Biography of John Donne
The metaphysical poet and clergyman John Donne was one of the most influential poets of the Renaissance. He was just as famous for his witty cutting poetry as he was for his enthralling sermons. John was born to a prominent Roman Catholic family from London in 1572. Not a healthy child, John Donne would lead a life plagued with illness.
He received a strong religious upbringing until his enrollment at the University of Oxford at the age of 11. After only three years at Oxford it is believed that he transferred to the University of Cambridge for another three years of study, never obtaining a degree at either college. In 1590 John made a decision that would shape his life: he converted to Anglicanism.
With his newfound faith to support him, John moved to London to study law at Lincoln's Inn. With a promising legal career in front of him, he joined the second Earl of Essex, Robert Devereux, in a naval expedition to Cadiz, Spain. Sometime during the return trip in 1598, he was appointed to be the private secretary for Anne More, niece of the Keeper of the Great Seal, Sir Thomas Egerton. Donne excelled at caring for his charge - so well that in 1601 they were secretly married. After Egerton relieved Donne of his position he was imprisoned for his amorous actions. He later wrote about his experience in poetry, "John Donne - Ann Donne - Undone."
John continued to live in London for the next few years working as counsel for the anti-Catholic pamphleteer, Thomas Morton from 1604 to 1607. It is also during this time that Donne began his writing with Divine Poems in 1607 and Biathanatos in 1608, later published after his death, in 1644.
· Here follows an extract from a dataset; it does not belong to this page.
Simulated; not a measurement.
{"material": "amorphous SiO₂/largely crystalline HfO₂ with an oxide layer of 50% Nb and 50% Tb", "family": "dipole layers between amorphous silica and largely crystalline hafnia", "design": {"dopant": "Nb", "codopant": "Tb", "share": 50}, "added_cations_1e14_per_cm2": {"Nb": 3.63, "Tb": 3.63}, "method": "Learned potentials made this structure. NEP89 quenched the two films, and PET-MAD relaxed them, and then, with every mass set to 25 u, melted the middle of the stack at 5000 K, held it at 3200 K for 4.5 ps, cooled it to 1400 K in 9 ps and then to 100 K, and relaxed it. r²SCAN in our DFT code at 500 eV (PAW, Γ point, dipole correction) then relaxed it for up to 12 steps, towards 0.12 eV/Å. Atoms tagged 0 stayed where the potentials put them, and those tagged 2 moved as one body. The undoped stacks' and crystalline oxides' values were calculated beforehand in our DFT code, with the same PAW files. A threshold shift is the vacuum step of a blank, which is the same stack with a layer of HfO₂, less this stack's. The learned potential is poor for open 4f shells, so it melted Y in place of Tb, and only the DFT relaxation tells the two apart. There Tb is trivalent, with its 4f electrons held in the core, so their levels are left out of the gap.", "check_against_measurements": "This method missed its check: for six elements, differences between mean shifts were 0.32 V off, where 0.25 was allowed and predicting no change gives 0.44. That supports a large change's direction, and not its size. The other quantities are unchecked. No measured shift was compared for Nb. No measured shift was compared for Tb.", "limits": "There is no silicon channel, gate metal or fixed charge, and the layer was put at the interface by hand. The potentials have no explicit long-range electrostatics. PET-MAD's energies favour large dipoles more than r²SCAN's do, so it probably exaggerates differences between layers. The slab's free faces can set its gap. The melt's height is fixed by an assumed volume for each oxide, which the added thickness mostly repeats.", "note": "This is one small glass. Its step scatters from glass to glass by 0.6 to 1.2 V, depending on the layer, so only the mean of many is a prediction. A state's shares are as our DFT code divides it among the atoms, and another division would give other shares.", "caution": "Some of these results are doubtful; see the notes after them.", "zero_of_the_shifts": "The blank only adds HfO₂ to HfO₂, which should shift nothing, yet its vacuum step lies 0.26 ± 0.05 V from that of the stack with no layer, for an unknown cause. So the zero of these shifts is unsure by about that much, and those from the blank were mostly more negative than the measured ones. This layer's mean shift is negative from the blank and positive from the stack with no layer, so the calculation doesn't show which way it moves a threshold.", "threshold_shift_of_all_cells_V": {"mean": -0.138, "standard_error": 0.072, "cells": 128, "mean_from_the_stack_with_no_layer": 0.127}, "r2SCAN": {"vacuum_step_hafnia_less_silica_eV": -1.35, "slab_gap_eV": 3.715, "highest_filled_state_shares": {"O": 0.94, "Si": 0.03, "Hf": 0.0, "Tb": 0.01, "Nb": 0.02}, "lowest_empty_state_shares": {"O": 0.35, "Si": 0.02, "Hf": 0.03, "Tb": 0.01, "Nb": 0.58}, "threshold_shift_V": 0.434, "largest_force_left_eV_per_angstrom": 0.107, "dopants": {"Nb": {"effective_coordination_number": 4.11, "oxygen_bond_angstrom": 1.873, "share_of_its_oxygens_on_Si": 0.41, "share_of_its_oxygens_on_Hf": 0.35}, "Tb": {"effective_coordination_number": 5.39, "oxygen_bond_angstrom": 2.294, "share_of_its_oxygens_on_Si": 0.35, "share_of_its_oxygens_on_Hf": 0.55}}, "Si_O_Si_bridges": 41, "oxygens_on_one_Si": 14, "O_O_bonds": 0}, "structure_from_the_learned_potentials": {"cell_angstrom": [10.5, 10.5, 30.0], "elements": "O O O O O O O O O O Si O O Si O Si O Si Si Si O O Si O Si Si O O O O O O O O O Si Si Si Si O O O O Si Si Si Si O O O O O O Si O Si Si Si O Si Si O O O Si O O O O O O O O O Hf O O Hf O O O O Hf Hf O Hf Hf O O O O O O O Hf Hf Hf O O O Hf O O O O Hf O O O O O Hf Hf O O O O Hf O O O Hf Hf O O Hf Hf O O O Hf O Hf O O Hf Hf O Hf O Hf O O O O Tb Nb O Tb O Nb O O O O O O Tb O O O Nb O Tb O O Nb O", "tags": "111111010110011001101100110001111110100000001100101011010100010101000000212212122222111121121111122112211112221212222211212122112222211111212211111111111111111111111111", "positions_angstrom": [[2.027, 5.259, 11.605], [3.771, 6.295, 13.586], [9.526, 9.964, 11.003], [1.406, 0.416, 10.072], [10.131, 4.494, 10.854], [0.651, 4.064, 13.36], [4.453, 9.65, 6.955], [3.337, 1.521, 13.225], [8.537, 1.467, 6.507], [8.632, 6.412, 11.584], [3.545, 5.51, 12.206], [7.376, 3.233, 5.194], [0.946, 4.693, 7.196], [4.098, 2.47, 12.202], [5.652, 0.117, 10.737], [6.876, 3.673, 9.117], [5.668, 2.308, 6.719], [3.633, 0.079, 13.935], [1.904, 1.94, 10.319], [7.638, 4.477, 6.235], [7.552, 4.658, 10.17], [6.972, 2.116, 9.616], [7.037, 1.801, 5.979], [3.736, 7.984, 9.014], [0.417, 4.46, 17.649], [10.426, 10.284, 9.717], [4.227, 7.091, 6.608], [0.634, 2.072, 6.787], [2.06, 8.692, 7.089], [7.272, 9.48, 12.422], [4.06, 4.013, 12.583], [4.292, 6.0, 10.83], [9.557, 9.839, 13.71], [8.464, 1.33, 12.386], [9.538, 5.881, 14.176], [10.15, 5.696, 7.219], [8.256, 5.909, 13.125], [1.544, 3.213, 7.525], [5.978, 0.838, 9.366], [6.539, 0.26, 5.602], [0.088, 8.867, 8.921], [5.784, 6.479, 8.584], [7.687, 3.846, 7.733], [4.573, 2.698, 7.845], [5.772, 9.418, 11.81], [4.877, 7.124, 9.834], [0.469, 8.68, 7.339], [9.09, 5.178, 6.094], [5.658, 8.089, 10.886], [5.279, 3.87, 8.759], [4.631, 9.658, 12.962], [10.352, 9.984, 6.563], [1.096, 2.558, 11.556], [8.744, 10.184, 12.411], [9.738, 0.863, 8.694], [0.883, 4.14, 11.775], [5.798, 6.813, 6.977], [8.983, 5.435, 10.264], [4.536, 1.378, 8.801], [9.944, 0.983, 7.093], [3.575, 8.362, 7.425], [7.138, 6.561, 14.077], [6.461, 5.6, 6.148], [7.981, 4.25, 12.992], [6.073, 9.755, 6.818], [3.445, 2.176, 10.762], [9.519, 5.755, 8.713], [6.605, 8.215, 6.666], [3.15, 3.108, 7.184], [6.627, 10.364, 8.234], [1.504, 2.949, 9.113], [10.481, 7.232, 6.822], [4.633, 1.379, 22.989], [8.061, 10.491, 19.266], [1.131, 8.1, 24.378], [1.128, 9.354, 22.795], [7.141, 2.148, 14.946], [6.38, 5.516, 23.278], [10.124, 8.156, 15.994], [1.133, 6.629, 22.991], [6.379, 4.141, 24.748], [8.127, 9.356, 22.796], [9.88, 5.517, 23.278], [4.632, 2.849, 24.38], [6.359, 5.206, 21.098], [1.154, 3.866, 20.799], [9.751, 1.161, 19.23], [9.941, 5.262, 21.094], [8.13, 6.632, 22.988], [4.709, 7.753, 19.041], [0.942, 7.753, 18.935], [1.134, 4.103, 22.798], [4.679, 10.431, 19.177], [6.35, 10.461, 21.155], [9.668, 6.58, 19.512], [1.131, 9.234, 20.683], [3.054, 1.134, 19.318], [2.882, 1.701, 24.806], [2.88, 4.142, 24.757], [2.701, 2.659, 20.596], [8.103, 3.842, 20.636], [9.876, 1.702, 24.806], [2.882, 6.952, 24.806], [8.1, 5.229, 19.215], [1.75, 9.482, 16.894], [6.329, 6.526, 19.172], [8.159, 7.746, 18.961], [6.38, 9.392, 24.754], [8.131, 1.384, 22.98], [4.631, 6.631, 22.987], [2.896, 0.004, 21.127], [9.878, 0.266, 23.279], [4.686, 3.884, 20.637], [6.379, 6.95, 24.805], [9.88, 6.952, 24.804], [4.637, 9.355, 22.793], [4.628, 4.104, 22.797], [2.88, 0.266, 23.278], [2.796, 8.039, 20.794], [6.42, 7.918, 20.826], [1.13, 1.379, 22.995], [4.643, 9.024, 20.659], [4.632, 8.1, 24.378], [9.867, 0.036, 21.101], [2.881, 9.393, 24.747], [8.13, 2.85, 24.374], [6.363, 1.238, 19.472], [4.704, 2.464, 19.109], [8.131, 4.108, 22.792], [6.385, 1.699, 24.803], [8.13, 8.101, 24.379], [9.879, 4.144, 24.75], [6.383, 0.264, 23.278], [2.882, 5.168, 21.14], [9.982, 2.722, 20.614], [8.319, 2.327, 16.754], [8.083, 9.098, 20.694], [8.0, 2.496, 18.93], [1.13, 2.852, 24.383], [6.309, 6.463, 17.019], [2.881, 5.514, 23.283], [9.876, 9.394, 24.751], [9.886, 8.027, 20.917], [4.623, 3.702, 15.896], [1.129, 0.284, 19.231], [0.278, 10.423, 15.327], [1.178, 7.83, 16.988], [6.427, 2.679, 20.93], [4.544, 5.92, 15.616], [1.077, 4.377, 16.149], [10.183, 4.075, 14.906], [9.81, 2.257, 15.042], [2.729, 6.683, 16.819], [10.188, 3.063, 17.909], [3.004, 1.642, 17.322], [10.135, 5.928, 17.544], [6.371, 1.535, 17.295], [3.002, 6.464, 19.275], [1.361, 4.778, 18.944], [2.216, 10.005, 14.338], [8.573, 4.313, 16.059], [7.317, 2.512, 13.193], [9.453, 0.746, 17.16], [8.282, 6.604, 16.062], [5.711, 2.19, 12.33], [4.758, 5.137, 19.089], [4.648, 1.974, 16.523], [4.552, 0.609, 15.224]]}, "structure_after_r2SCAN": {"cell_angstrom": [10.5, 10.5, 30.0], "elements": "O O O O O O O O O O Si O O Si O Si O Si Si Si O O Si O Si Si O O O O O O O O O Si Si Si Si O O O O Si Si Si Si O O O O O O Si O Si Si Si O Si Si O O O Si O O O O O O O O O Hf O O Hf O O O O Hf Hf O Hf Hf O O O O O O O Hf Hf Hf O O O Hf O O O O Hf O O O O O Hf Hf O O O O Hf O O O Hf Hf O O Hf Hf O O O Hf O Hf O O Hf Hf O Hf O Hf O O O O Tb Nb O Tb O Nb O O O O O O Tb O O O Nb O Tb O O Nb O", "tags": "111111010110011001101100110001111110100000001100101011010100010101000000212212122222111121121111122112211112221212222211212122112222211111212211111111111111111111111111", "positions_angstrom": [[2.018, 5.362, 11.383], [3.723, 6.439, 13.428], [9.511, 9.915, 10.962], [1.381, 0.438, 10.114], [10.105, 4.49, 10.806], [0.716, 4.322, 13.256], [4.453, 9.65, 6.955], [3.495, 1.534, 13.197], [8.537, 1.467, 6.507], [8.614, 6.456, 11.524], [3.49, 5.576, 12.106], [7.376, 3.233, 5.194], [0.946, 4.693, 7.196], [4.094, 2.564, 12.157], [5.711, 0.146, 10.768], [6.876, 3.673, 9.117], [5.668, 2.308, 6.719], [3.713, 0.086, 13.909], [1.88, 1.963, 10.341], [7.638, 4.477, 6.235], [7.542, 4.653, 10.18], [6.985, 2.113, 9.583], [7.037, 1.801, 5.979], [3.736, 7.984, 9.014], [0.429, 4.455, 17.444], [10.426, 10.282, 9.71], [4.227, 7.091, 6.608], [0.634, 2.072, 6.787], [2.06, 8.692, 7.089], [7.307, 9.396, 12.412], [3.841, 4.067, 12.613], [4.36, 5.951, 10.775], [9.584, 9.871, 13.643], [8.401, 1.29, 12.255], [9.519, 6.058, 14.12], [10.15, 5.696, 7.219], [8.254, 5.962, 13.068], [1.544, 3.213, 7.525], [5.978, 0.838, 9.366], [6.539, 0.26, 5.602], [0.088, 8.867, 8.921], [5.784, 6.479, 8.584], [7.687, 3.846, 7.733], [4.573, 2.698, 7.845], [5.809, 9.399, 11.794], [4.884, 7.123, 9.814], [0.469, 8.68, 7.339], [9.09, 5.178, 6.094], [5.663, 8.097, 10.848], [5.279, 3.87, 8.759], [4.703, 9.643, 12.962], [10.352, 9.984, 6.563], [1.104, 2.627, 11.58], [8.739, 10.165, 12.359], [9.738, 0.863, 8.694], [0.91, 4.232, 11.674], [5.798, 6.813, 6.977], [8.966, 5.448, 10.241], [4.536, 1.378, 8.801], [9.944, 0.983, 7.093], [3.575, 8.362, 7.425], [7.04, 6.487, 13.984], [6.461, 5.6, 6.148], [8.214, 4.267, 12.983], [6.073, 9.755, 6.818], [3.426, 2.203, 10.74], [9.519, 5.755, 8.713], [6.605, 8.215, 6.666], [3.15, 3.108, 7.184], [6.627, 10.364, 8.234], [1.504, 2.949, 9.113], [10.481, 7.232, 6.822], [4.643, 1.318, 22.752], [8.068, 10.461, 19.032], [1.141, 8.04, 24.142], [1.138, 9.294, 22.559], [7.129, 2.177, 14.753], [6.389, 5.455, 23.041], [10.158, 8.24, 15.869], [1.143, 6.568, 22.754], [6.389, 4.08, 24.512], [8.137, 9.296, 22.559], [9.89, 5.457, 23.042], [4.642, 2.788, 24.143], [6.367, 5.152, 20.868], [1.16, 3.819, 20.57], [9.758, 1.138, 19.021], [9.962, 5.213, 20.865], [8.14, 6.571, 22.752], [4.733, 7.735, 18.834], [0.953, 7.748, 18.742], [1.143, 4.042, 22.562], [4.674, 10.415, 18.932], [6.355, 10.416, 20.913], [9.692, 6.552, 19.307], [1.138, 9.185, 20.455], [3.026, 1.086, 19.069], [2.892, 1.64, 24.569], [2.89, 4.081, 24.52], [2.735, 2.628, 20.327], [8.098, 3.807, 20.407], [9.886, 1.642, 24.569], [2.892, 6.892, 24.57], [8.119, 5.207, 19.0], [1.861, 9.472, 16.762], [6.337, 6.492, 18.972], [8.187, 7.715, 18.716], [6.39, 9.332, 24.517], [8.141, 1.323, 22.743], [4.64, 6.57, 22.75], [2.903, -0.035, 20.89], [9.888, 0.206, 23.042], [4.672, 3.833, 20.384], [6.389, 6.889, 24.569], [9.89, 6.891, 24.568], [4.646, 9.295, 22.557], [4.637, 4.043, 22.561], [2.89, 0.206, 23.042], [2.81, 8.009, 20.584], [6.443, 7.876, 20.613], [1.139, 1.318, 22.759], [4.655, 8.998, 20.427], [4.642, 8.04, 24.141], [9.866, -0.015, 20.868], [2.891, 9.333, 24.511], [8.14, 2.79, 24.138], [6.378, 1.194, 19.222], [4.708, 2.431, 18.745], [8.14, 4.048, 22.556], [6.395, 1.639, 24.566], [8.139, 8.04, 24.143], [9.889, 4.083, 24.513], [6.393, 0.203, 23.041], [2.895, 5.115, 20.912], [9.998, 2.677, 20.418], [8.326, 2.359, 16.561], [8.095, 9.059, 20.458], [8.024, 2.478, 18.742], [1.14, 2.791, 24.146], [6.291, 6.454, 16.866], [2.891, 5.453, 23.046], [9.885, 9.333, 24.514], [9.888, 7.982, 20.716], [4.632, 3.703, 15.752], [1.122, 0.248, 19.014], [0.347, 10.495, 15.22], [1.222, 7.845, 16.791], [6.389, 2.637, 20.668], [4.579, 5.931, 15.408], [1.067, 4.367, 15.95], [10.136, 4.152, 14.72], [9.804, 2.326, 14.825], [2.759, 6.67, 16.626], [10.19, 3.068, 17.728], [2.897, 1.695, 17.127], [10.171, 5.939, 17.344], [6.429, 1.542, 17.097], [3.009, 6.44, 19.046], [1.373, 4.757, 18.737], [2.268, 10.029, 14.223], [8.556, 4.359, 15.917], [7.364, 2.578, 13.034], [9.465, 0.775, 16.959], [8.282, 6.687, 15.984], [5.734, 2.5, 12.141], [4.772, 5.097, 18.87], [4.628, 2.026, 16.472], [4.584, 0.579, 15.234]]}, "notes_on_the_results": {"known_limit": "Where our DFT code holds a lanthanide's 4f shell in the core, it uses pslibrary's PAW files with an added f projector. That projector was set by agreement with VASP, so a repeat in VASP isn't wholly independent. "}, "run_times": ["melt and quench of 2 cells with the learned potential PET-MAD, 64 runs (168 atoms): 2,110 to 5,756 s each on 4 vCPUs (AMD EPYC, Intel Xeon).", "r²SCAN relaxation in our DFT code, 128 runs (168 atoms): 141 to 1,227 s each on 16 vCPUs (AMD EPYC, Intel Xeon).", "HSE06 single point in our DFT code, 4 runs (168 atoms): 643 to 1,823 s each on 16 vCPUs (AMD EPYC, Intel Xeon)."]}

In 1608 Donne made up with his father-in-law after a few attempted suicides. Pseudo-Martyr, Donne's next work, published in 1610, won him favor with the king. The prose work was a treatise that said Catholics could swear allegiance to King James the first without renouncing the pope. In 1615 John became a priest of the Anglican church and began giving his now famous sermons. Later that same year, he optioned the position of royal chaplain. St. Paul's Cathedral appointed him Dean in 1621, a position he held for ten years. In a final interesting note, our esteemed Mr. Donne performed the eulogy for his own funeral and even posted for a portrait in his death shroud shortly before his death in 1631, of an unknown terminal illness. All of Donne's now famous works were published after his death.